When you take out a new title loan or renew an existing one, your lender must detail the terms in your contract and specify the fees if you default on the monthly payments. In cities that have adopted the Texas Unified Ordinance, including Austin, Dallas, Houston, and San Antonio, a title loan can be renewed no more than 3 times.

Furthermore, every renewal or installment payment must reduce the loan principal by at least 25%. Because of this requirement, a title loan governed by the Unified Ordinance will be fully paid off within four payment cycles.

 

Texas Title Loans lending contract

 

APR And Interest Rate Restrictions on Title Loans in Texas

Every contract must include the complete repayment terms, including the total number of payments, the total amount of interest, and the total amount paid over the life of the loan. While Texas does not set a traditional interest rate cap for CABs, title loans in Texas typically carry interest rates of 100-300%. The total cost of the loan must be shown and disclosed as an Annual Percentage Rate (APR) so you can compare the true cost versus other lending options.

If you pay off your title loan early, Texas law generally does not allow lenders to charge a prepayment penalty. In the past, some predatory lenders have threatened to bring criminal charges against customers who miss a payment. Contrary to those illegal scare tactics, a lender cannot have you arrested or send the local sheriff to your door for a civil debt. Specifically, the Texas Debt Collection Act (Texas Finance Code § 392.301) prohibits lenders from threatening prosecution or arrest for nonpayment. Borrowers targeted by these tactics can file a complaint with the OCCC or pursue civil litigation.

 

If your payment is returned due to insufficient funds, a bank error, or if you simply can't afford the payment, you may still prevent repossession by contacting your lender. Repossession costs the lender money, too, including towing, storage fees, and auction fees. In most cases, they would rather work out a payment arrangement than go through the hassle of a repossession. If you know you're going to miss a payment, take the following steps:

  1. Contact your lender immediately by phone to explain your situation, and let them know the payment won't go through.
  2. Follow up in writing via mail or email, with the same information and any proposed payment arrangement.
  3. Send a “return receipt requested” letter to the lender indicated on your contract. Keep in mind, the lender on your contract may be different from the local storefront location where you got the loan.

 

Choose A Title Loan Company in Texas That Follows Local Regulations

Each licensed title loan location in Texas is required to display its OCCC license on-site. Because every physical location must hold its own separate CAB license, a company operating multiple storefronts needs a license posted at each one. Online lenders operating in Texas can satisfy the license display requirements by making their OCCC license available on their website.
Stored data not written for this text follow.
DFT results

magnesium monoxide [Fm-3m], struck Mg lattice atom, 184-atom cell, T = 0 K, struck atom bound to 6 O atoms, initial momentum tilted about 3° from [110] and 43° from the direction of a bonding partner, Mg atom 3.0 Å forward along the recoil axis at a lateral offset of 0.1 Å by r²SCAN molecular dynamics (remark: this method missed its lab check in oxides; the damage is inferred, as a replacement chain ran right across the periodic cell; from the kinematics of one head-on collision with a free atom) → kinematic threshold energy E_th of incident H ions for any lasting lattice damage 224 eV, kinematic threshold energy E_th of incident He ions for any lasting lattice damage 70.4 eV, kinematic threshold energy E_th of incident B ions for any lasting lattice damage 40.1 eV, kinematic threshold energy E_th of incident F ions for any lasting lattice damage 34.7 eV, kinematic threshold energy E_th of incident Ar ions for any lasting lattice damage 36.4 eV, kinematic threshold energy E_th of incident As ions for any lasting lattice damage 46.2 eV
aluminium nitride [P63mc], struck N lattice atom, wurtzite-type, 192-atom supercell at 0 K, recoil atom 4-fold coordinated by Al, launched along [-0.37 1 -0.63 0.32], 20° from head-on with a bonding partner, Al atom 1.8 Å along the launch line and 0.7 Å off it by r²SCAN molecular dynamics (remark: not checked against measurements; from the kinematics of one head-on collision with a free atom) → kinematic threshold energy E_th of incident H ions for any lasting lattice damage 149 eV, kinematic threshold energy E_th of incident He ions for any lasting lattice damage 54.1 eV, kinematic threshold energy E_th of incident B ions for any lasting lattice damage 38.0 eV, kinematic threshold energy E_th of incident F ions for any lasting lattice damage 38.3 eV, kinematic threshold energy E_th of incident Ar ions for any lasting lattice damage 48.6 eV, kinematic threshold energy E_th of incident As ions for any lasting lattice damage 70.5 eV
gallium monoarsenide [F-43m], struck As lattice atom, 144-atom simulation box at 0 K, 4 bonded Ga neighbours, impulse along [-0.08 -1 -0.75] at 33° to the direction towards one of them, As atom 4.0 Å forward along the recoil axis and 0.6 Å off it by r²SCAN molecular dynamics (remark: not checked against measurements; from the kinematics of one head-on collision with a free atom) → kinematic threshold energy E_th of incident H ions for any lasting lattice damage 452 eV, kinematic threshold energy E_th of incident He ions for any lasting lattice damage 123 eV, kinematic threshold energy E_th of incident B ions for any lasting lattice damage 53.8 eV, kinematic threshold energy E_th of incident F ions for any lasting lattice damage 36.7 eV, kinematic threshold energy E_th of incident Ar ions for any lasting lattice damage 26.1 eV, kinematic threshold energy E_th of incident As ions for any lasting lattice damage 23.7 eV
aluminum(III) oxide, struck O lattice atom, corundum, PKA CN = 4 (Al), N = 190 atoms, T = 0 K, impulse ~3° off [11-20] and 24° off a PKA→ligand vector, impact parameter b = 0.2 Å for the O atom 4.8 Å ahead by r²SCAN molecular dynamics (remark: this method missed its lab check in oxides; from the kinematics of one head-on collision with a free atom) → kinematic threshold energy E_th of incident H ions for any lasting lattice damage 184 eV, kinematic threshold energy E_th of incident He ions for any lasting lattice damage 64.0 eV, kinematic threshold energy E_th of incident B ions for any lasting lattice damage 42.6 eV, kinematic threshold energy E_th of incident F ions for any lasting lattice damage 41.3 eV, kinematic threshold energy E_th of incident Ar ions for any lasting lattice damage 50.2 eV, kinematic threshold energy E_th of incident As ions for any lasting lattice damage 70.7 eV
elemental silicon [Fd-3m], struck Si lattice atom, [1 -0.62 0.12] recoil in a 144-atom cell at 0 K, 4-fold Si coordination, launched 43° from the vector to a bonded neighbour, initial line of flight passing 1.0 Å from the Si atom 3.7 Å ahead by r²SCAN molecular dynamics (remark: not checked against measurements; may be too low, as the damage wasn't relaxed; from the kinematics of one head-on collision with a free atom) → kinematic threshold energy E_th of incident H ions for any lasting lattice damage 123 eV, kinematic threshold energy E_th of incident He ions for any lasting lattice damage 37.6 eV, kinematic threshold energy E_th of incident B ions for any lasting lattice damage 20.4 eV, kinematic threshold energy E_th of incident F ions for any lasting lattice damage 17.0 eV, kinematic threshold energy E_th of incident Ar ions for any lasting lattice damage 16.9 eV, kinematic threshold energy E_th of incident As ions for any lasting lattice damage 20.7 eV
Ge [Fd-3m], recoiling Ge atom, bonded to 4 Ge, 144-atom cell at 0 K, kicked about 3° off [110], 37° from pointing at a bonded neighbour, on a line that passes 0.2 Å from the Ge atom 4.0 Å ahead by r²SCAN molecular dynamics (remark: not checked against measurements; from the kinematics of one head-on collision with a free atom) → kinematic threshold energy E_th of incident H ions for any lasting lattice damage 576 eV, kinematic threshold energy E_th of incident He ions for any lasting lattice damage 157 eV, kinematic threshold energy E_th of incident B ions for any lasting lattice damage 68.9 eV, kinematic threshold energy E_th of incident F ions for any lasting lattice damage 47.3 eV, kinematic threshold energy E_th of incident Ar ions for any lasting lattice damage 34.0 eV, kinematic threshold energy E_th of incident As ions for any lasting lattice damage 31.1 eV
trisilicon tetranitride, struck N lattice atom, β-Si3N4 structure, PKA off the threefold axes with 3 Si neighbors, 182-atom supercell, 0 K, recoil direction [0.1 -0.05 -0.05 1], 38° from the direction to a bonded neighbor, impact parameter 1.1 Å with the Si atom 1.4 Å ahead by r²SCAN molecular dynamics (remark: not checked against measurements; from the kinematics of one head-on collision with a free atom) → kinematic threshold energy E_th of incident H ions for any lasting lattice damage 78.6 eV, kinematic threshold energy E_th of incident He ions for any lasting lattice damage 28.5 eV, kinematic threshold energy E_th of incident B ions for any lasting lattice damage 20.0 eV, kinematic threshold energy E_th of incident F ions for any lasting lattice damage 20.2 eV, kinematic threshold energy E_th of incident Ar ions for any lasting lattice damage 25.6 eV, kinematic threshold energy E_th of incident As ions for any lasting lattice damage 37.1 eV
HfO2, recoiling O atom, monoclinic baddeleyite structure, axes a < b < c, β = 99°, bonded to 3 Hf, 192-atom cell at 0 K, kicked along [-1 -0.35 0.36], 68° from pointing at a bonded neighbour, on a line that passes 0.8 Å from the Hf atom 3.5 Å ahead by r²SCAN molecular dynamics (remark: this method missed its lab check in oxides; from the kinematics of one head-on collision with a free atom) → kinematic threshold energy E_th of incident H ions for any lasting lattice damage 153 eV, kinematic threshold energy E_th of incident He ions for any lasting lattice damage 53.4 eV, kinematic threshold energy E_th of incident B ions for any lasting lattice damage 35.5 eV, kinematic threshold energy E_th of incident F ions for any lasting lattice damage 34.5 eV, kinematic threshold energy E_th of incident Ar ions for any lasting lattice damage 41.9 eV, kinematic threshold energy E_th of incident As ions for any lasting lattice damage 59.0 eV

Before you hand over your title, take five minutes to verify the lender's OCCC license is active. It's public record and takes no time to check.  This matters especially if you're working with an online lender. A lender operating in Houston is still subject to Houston's municipal ordinances, regardless of whether the transaction occurs in a storefront or online. While title loans are allowed in all cities in Texas, some cities and local jurisdictions have specific laws that regulate the amount you can borrow and what happens if a lender repossesses your vehicle.